International Trade and Food Security

International Trade and Food Security

Exploring Collective Food Security in Asia

NUS Centre for International Law series

Edited by Michael Ewing-Chow and Melanie Vilarasau Slade

Food security is one of the greatest challenges of our time. Through a collection of commissioned studies, which draw upon the experience of leading experts and scholars in trade, investment, law, economics, and food policy, this book assesses whether self-sufficiency is an adequate response to the food security challenges we face

Chapter 6: Deepening ASEAN rice trade

Ramon L. Clarete

Subjects: law - academic, asian law, international economic law, trade law, public international law


The ASEAN region is important in the global rice market, particularly because the region includes the largest rice exporting and importing countries of the world. In 2011, about half of global rice exports came from the region. The share may increase further with possible gains in productivity and competitiveness of the rice industries of Myanmar and Cambodia. On the other hand, Indonesia and the Philippines are among the largest rice importers, claiming on average two-thirds of rice imports of ASEAN member states. However, both countries actively pursue becoming fully self-sufficient in rice, investing to expand production and restricting imports to increase local prices to encourage production. The dynamics of rice trading in ASEAN may explain to a great extent why rice trade in the world remains thin, at about 5.9 percent of output in 2011. In the Philippines, the government-owned National Food Authority (NFA) monopolizes rice imports, keeping the volume of rice imports within limits. Indonesia licenses rice imports to control the quantity of rice that comes in.

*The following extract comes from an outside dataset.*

{"title": "First ligand exchange, on AlN(10-10), with one OH on each top Al and one H on each top N: SiMe₃(NMe₂) binds at O–H and loses NMe₂ as HNMe₂", "sort": "first ligand exchange", "process": "Steps of this sort occur in an inhibitor's adsorption for area-selective deposition. These molecules and this surface are one of many combinations that were calculated for comparison, and need not be a working process.", "equation": "O–H* + SiMe₃(NMe₂) → O–SiMe₃* + HNMe₂", "notation": "A star marks what is bound to the surface. Me is methyl and NMe₂ is dimethylamido.", "surface": "AlN(10-10), with one OH on each top Al and one H on each top N", "molecules": ["SiMe₃(NMe₂), (dimethylamino)trimethylsilane (DMATMS)", "HNMe₂, dimethylamine"], "series": [{"series": "on several surfaces: SiMe₃(NMe₂) binds at X–H and loses NMe₂ as HNMe₂", "what_changes": "the surface", "here": "AlN(10-10), with one OH on each top Al and one H on each top N"}], "method": {"slab": "The slab was cut from the bulk crystal, with 4 bilayers and the same ending on its back. That and the lowest 2 bilayers are held. The best arrangements from annealing with the learned potential PET-MAD-S were at most 0.01 eV lower in DFT. The cell has r²SCAN+rVV10's own lattice constants. For this record DFT relaxed all but the 66 held atoms of the slab's 132 (Al₄₈N₄₈H₂₄O₁₂), in a periodic cell of 10.56 by 9.95 Å at 118° (0.93 nm²) that is 30 Å high.", "dft": "Plane-wave PAW DFT in our DFT code, with a cutoff of 540 eV (around which the plane waves fade out), the Γ point alone, Gaussian smearing of 0.01 eV and a dipole correction. Each gas is one molecule in a box, at the same cutoff. Structures were converged on r²SCAN+rVV10's own forces, to 0.03 eV/Å unless a doubt says otherwise, by our optimiser, in which a learned potential only chooses the next point. Each energy is then a single point with a search for lower electronic states, magnetic ones included. The values in HSE06-D3(BJ), rev-vdW-DF2, RPBE and ωB97M-V are such single points on r²SCAN+rVV10's structures, and not those methods' own minima or saddles. RPBE has no dispersion term, so can put a state that dispersion binds, as it does a large adsorbed molecule, far too high.", "search": "Paths were searched with the potential PET-MAD (PET-MAD-S 1.6, learned from r²SCAN without spin), with D3(BJ) added. From 3 choices of reacting atoms it relaxed 201 poses with the bonds half made, tried to climb from 25 of them to saddles, and drove the bonds from 20 other starts, and found 45 paths, repeats included. The choices were of these sorts: at an OH bonded to one Al, with that group's own hydrogen; at an OH bonded to one Al, with the proton of a neighbour, an OH bonded to one Al. A second learned potential made 146 further searches for saddles and relaxed 200 poses of the adsorbed gas. The path that is given began as the second potential's proposal. 10 of the lowest paths were then tried in DFT. The record gives one that runs downhill from the gas if there is one, and otherwise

In normal situations, local production may meet local rice demand as influenced by local prices, which in turn are high relative to world prices due to import restrictions. The major rice importing countries up their rice imports substantially in times of extreme climatic situations, when their local rice outputs fall short of expected utilization requirements, or when they perceive a tightening of global rice supply as in 2008.